Developed economy central banks have fallen behind the inflationary curve, despite increasingly hawkish guidance. The UK, Swiss and Canadian central banks in particular have to tighten monetary policy aggressively if they are to regain control over price pressures, according to Pictet Asset Management's proprietary models.

By contrast, a number of emerging market central banks have been paragons of prudence and will be able to start cutting rates as early as next year – a state of affairs that turns historic norms on their head.

FIG. 1 - Advanced economy central banks behind the curve
Taylor rule estimate for change in key policy rate needed by 2023 subject to financial stability constraint, percentage point increase/decrease in rates
 
developed central banks
*Estimate based on our augmented Taylor Rule model with financial stability estimates in 2023. Source: Pictet Asset Management, Refinitiv, CEIC. Based on data as at 15.02.2022.  

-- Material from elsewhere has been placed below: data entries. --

Neural-network predictions for possibly hypothetical materials (not first-principles results).

rhombohedral CaMg<sub>3</sub>Rh<sub>4</sub> in R-3m by ML-DFT-r2SCAN -> elastic constant (C33) 188 GPa
monoclinic Rb<sub>8</sub>Li<sub>4</sub>Zn<sub>9</sub>S<sub>15</sub> in C2/m by ML-DFT-r2SCAN -> elastic constant (C33) 61 GPa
Surrogate-model predictions for real and hypothetical materials:

- LiScPb in F-43m, cubic, neutral Pb vacancy defect, Pb-rich: ML-r2SCAN defect formation energy 3.44 eV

Predictions of a model fitted to DFT for real and hypothetical materials (not simulated directly)

ML-DFT (r2SCAN) predicts that Ga2HfNi2PdRhSc (F-43m, No. 216) has a bulk modulus of 165 GPa.
ML-DFT (r2SCAN) predicts that O6Sc8Zr (P4/mmm, No. 123) has a bulk modulus of 138 GPa.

# Approximate values from a learned model for possibly hypothetical materials

At the ML-r2SCAN meta-GGA level, a single calcium impurity atom in body-centered cubic Ti shows a heat of solution ΔH_sol from the pure element of 2.0 eV.
At the ML-r2SCAN meta-GGA level, CsRbBr2 [P321] shows a shear modulus of 5 GPa.
According to ML-r2SCAN meta-GGA, PtFe3Sc2Ge4 [P-4m2, tetragonal] has a ħω_p of 2.1 eV.
According to ML-r²SCAN+rVV10, the (201) surface plane of Tb2C2Se [C2/m, monoclinic] has a work function φ of 3.1 eV.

* BaSc2Se4 (No. 8): ML-r2SCAN+rVV10 predicted band gap 1.18 eV
* RbSr2Si4O10F (No. 2): ML-r2SCAN predicted band gap 5.44 eV
* Y12Co5Ga (No. 71): ML-r2SCAN predicted band gap 0.00 eV
* W3O5S5 (No. 36): ML-r2SCAN+rVV10 predicted band gap 1.21 eV
* Rb2V3NiI10 (No. 1): ML-r2SCAN+rVV10 predicted band gap 0.69 eV
* Cs2AuZn (No. 160): ML-r2SCAN-L predicted band gap 0.00 eV
* Ag4GeB (No. 11): ML-r2SCAN predicted band gap 0.00 eV
* Zr5MoRh6 (No. 38): ML-r2SCAN predicted band gap 0.00 eV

Estimates from a network trained on simulations for real and hypothetical materials.

[ML-r2SCAN+rVV10 with HSE06 band edges] P3121 Te(10-10) on F-43m ScPdSb(110): valence band offset ΔEv (positive if lower in ScPdSb) = -0.39 eV
[ML-r2SCAN+rVV10 with HSE06 band edges] orthorhombic Gd3GaO6 (110)/tetragonal MnO2 (101) interface (remark: 4f levels left out): valence band offset ΔEv (positive if lower in MnO2) = -0.01 eV
[ML-r2SCAN+rVV10 with HSE06 band edges] P4/nmm NdOBr(001) on F-43m CdS(100) (remark: 4f levels left out): valence band offset ΔEv (positive if lower in CdS) = -1.56 eV
[ML-r2SCAN+rVV10 with HSE06 band edges] tetragonal Ba2CaWO6 (101)/monoclinic AlWO4 (20-1) interface: valence band offset ΔEv (positive if lower in AlWO4) = 0.82 eV
[ML-r2SCAN+rVV10 with HSE06 band edges] Fm-3m PbF2(110) on Pbam PbZrO3(001): valence band offset ΔEv (positive if lower in PbZrO3) = -1.20 eV
[ML-r2SCAN+rVV10 with HSE06 band edges] rhombohedral Sb2Te3 (0001)/hexagonal ZnS (10-10) [4H polytype] interface: valence band offset ΔEv (positive if lower in ZnS) = 1.25 eV
[ML-r2SCAN+rVV10 with HSE06 band edges] Fm-3m PbF2(110) on R-3m KNdS2(10-14) (remark: 4f levels left out): valence band offset ΔEv (positive if lower in KNdS2) = -2.12 eV
[ML-r2SCAN+rVV10 with HSE06 band edges] cubic SnF3 (100)/fluorite CaF2 (111) interface: valence band offset ΔEv (positive if lower in CaF2) = 2.46 eV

Properties predicted by machine learning for real and hypothetical materials (not first-principles results).

ML-r²SCAN run on Pd3Y/ZrO2 interface (remark: a learned potential made the glass) finished: work per unit area to separate the interface without relaxation = 2.37 J/m²
ML-r²SCAN run on Ni3Bi/Al2O3 interface (remark: a learned potential made the glass) finished: work per unit area to separate the interface without relaxation = 0.21 J/m²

Task: estimate the ML-r2SCAN+rVV10 result for a (001)-oriented surface of SnSiF6 (C2/c).
Answer: surface energy 0.32 J/m2

Task: estimate the ML-r2SCAN+rVV10 result for a-Ga28S44Te14Se14 (remark: a learned potential made the glass).
Answer: Young's modulus 28.3 GPa

Task: estimate the ML-HSE06 result for a strontium atom occupying a silver lattice site in Ag3BO3 (R-3c) (remark: further charges may be stable).
Answer: transition level above valence band (+1/0) 2.08 eV

Task: estimate the ML-HSE06, on the structure from r2SCAN+D4 result for ZnCoSb6IrSe2 (C2/c).
Answer: electronic permittivity in HSE06 18.6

Formula; Symmetry; Method; Predicted bandgap [eV]
AlInZnO4; Cmcm; ML-DFT-r2SCAN; 2.15
Au12Pd9TiSc2; R3m; ML-DFT-r2SCAN; 0.00
Ga2PtFe; Pmc21; ML-DFT-PBEsol; 0.00
Ga3IrBa4; Pmm2; ML-DFT-r2SCAN; 0.00
Ti5Th3SiGe4; I4/mcm; ML-DFT-r2SCAN; 0.00
Au2Zn2O3; R-3m; ML-r2SCAN+U; 0.00
Na3BS4; C2; ML-r2SCAN+rVV10; 2.31
SrZn3Se4; I-42m; ML-DFT-r2SCAN; 1.72
Pt37Pd3Bi5Sr9; R-3m; ML-DFT-r2SCAN; 0.00
Hf2Hg2B3; R-3m; ML-DFT-r2SCAN; 0.00
GaCrRh2; I4/mmm; ML-DFT-r2SCAN; 0.00
MgAg2O2; C2/c; ML-DFT-r2SCAN; 0.94
NiGe64; P-43m; ML-DFT-r2SCAN; 0.05
SrSeS2; P1; ML-r2SCAN+rVV10; 1.03
Hf8Fe8PbAg7S32; Fmm2; ML-DFT-r2SCAN; 0.00
MnMgK4O7; C2/m; ML-r2SCAN+U; 0.32
Sr5In2Ga4Si5O22; P-1; ML-DFT-r2SCAN; 3.27
SnScO2; R-3m; ML-DFT-r2SCAN; 0.00
WBi6Cu16O20; P-1; ML-DFT-r2SCAN; 0.78
SrCu2Be; R-3m; ML-DFT-r2SCAN; 0.00
Ni27Co10In3Al2Ta6; P-3m1; ML-DFT-r2SCAN; 0.00
ordered CuMg1.8Hg0.2AlTe4; I-4; ML-r2SCAN+rVV10; 1.70
ZnMgOSe; R3m; ML-DFT-r2SCAN; 1.74
Ga2Rh4La3; C2/m; ML-DFT-r2SCAN; 0.00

crystal	space group	theory	second-order elastic constant C11 [GPa]
Ti3CO3	P21/m, monoclinic	ML-r2SCAN	345
Ti3Sn5	Im-3m, cubic	ML-r2SCAN	145
Y8Bi19Rh9	Imma, orthorhombic	ML-r2SCAN	120
SrNiGa3	I4mm, tetragonal	ML-r2SCAN	129
Ta4SnC2N	P3m1, trigonal	ML-r2SCAN	394
Y4PtAg3	Pmm2, orthorhombic	ML-r2SCAN	91
La13Ta4Ge11N3	R-3m, rhombohedral	ML-r2SCAN	148
ordered Zn3.5Mg0.5Ag	I4/mmm, tetragonal	ML-r2SCAN	100
Cu3Ge5P6	I-43m, cubic	ML-r2SCAN	151
Cr2Ta3B6	Cmmm, orthorhombic	ML-r2SCAN	588
ZnMnS2	R3m, rhombohedral	ML-r2SCAN+rVV10	109
Ca4Mg13Al13Ag4	I-4m2, tetragonal	ML-r2SCAN	98
Ca3ScRe3Si9Ru3	P-4m2	ML-r2SCAN	263
Cu2MnGeS4	Pmn21, orthorhombic	ML-r2SCAN	120
ordered GeTe0.5Se0.5	R3m, rhombohedral	ML-r2SCAN+rVV10	83
V2RuGe	Ama2, orthorhombic	ML-r2SCAN	404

Many developed economy central banks are in a difficult position. Take the Bank of England. Its inflation-fighting credibility has come under pressure from a decade of ultra-easy monetary policy during which time inflation has frequently breached its 2 per cent target. Lately the UK inflation running exceptionally hot – CPI inflation was 5.5 per cent in January and is forecast to breach 7 per cent in the coming months.

At the same time, the UK private sector has a heavy burden of debt, with total credit to the private non-financial sector running at some 160 per cent of GDP – in the early 1990s that ratio was under 120 per cent.1 This makes the economy particularly vulnerable to interest rate rises.

As a result, any rate rises would have to take into account financial stability. According to our Taylor Rule model,2 we estimate the UK would have to limit rate hikes to 2.4 percentage points above the current 0.5 per cent – still a dramatic move, but one that would balance strains on the economy with recovering Band of England  policy credibility (see Fig. 1).

The story is similar for some other developed economies, particularly Sweden and Canada, which, in both cases, need to see rises of around 4 percentage points in 2023 to maintain financial stability. 

Emerging market central banks, on the other hand, have largely taken the inflationary bull by the horns, which means they’ll be in a strong position to start easing policy in the coming year. 

FIG. 2 - Emerging markets central banks ahead of the curve
Taylor rule estimate for change in key policy rate needed in 2023 subject to financial stability constraint, percentage point increase/decrease in rates
emerging central banks
*Based on our augmented Taylor Rule model with financial stability estimates in 2023. Source: Pictet Asset Management, Refinitiv, CEIC. Based on data as at 15.02.2022. 

Our model suggests that Brazil, Russia, Poland, South Africa and Mexico will be in a position to cut rates in 2023, with Brazil having scope to slash its policy by nearly 3 percentage points from the current 10.75 per cent [see Fig. 2].

In a nutshell, a number of developed economy central banks will have to work hard to restore their credibility. By contrast, emerging market central banks have largely been quick to anticipate and respond to the inflation problem. The trick will be to negotiate a tightening cycle while minimising financial disruption – years of accumulated corporate and household debt thanks to the low rate era could yet cause trouble. 

[1] Bank for International Settlements data, to Q2 2021. Data as at 16.02.2022.

[2] We use state-of-the-art semiparametric Taylor Rule to account for a possibly changing Central Bank’s responsiveness to macroeconomic fundamentals depending on the state of the economy. In that specification, the policy rate is set as a nonlinear function of our inflation forecasts, real GDP growth forecasts and real effective exchange rate growth rate.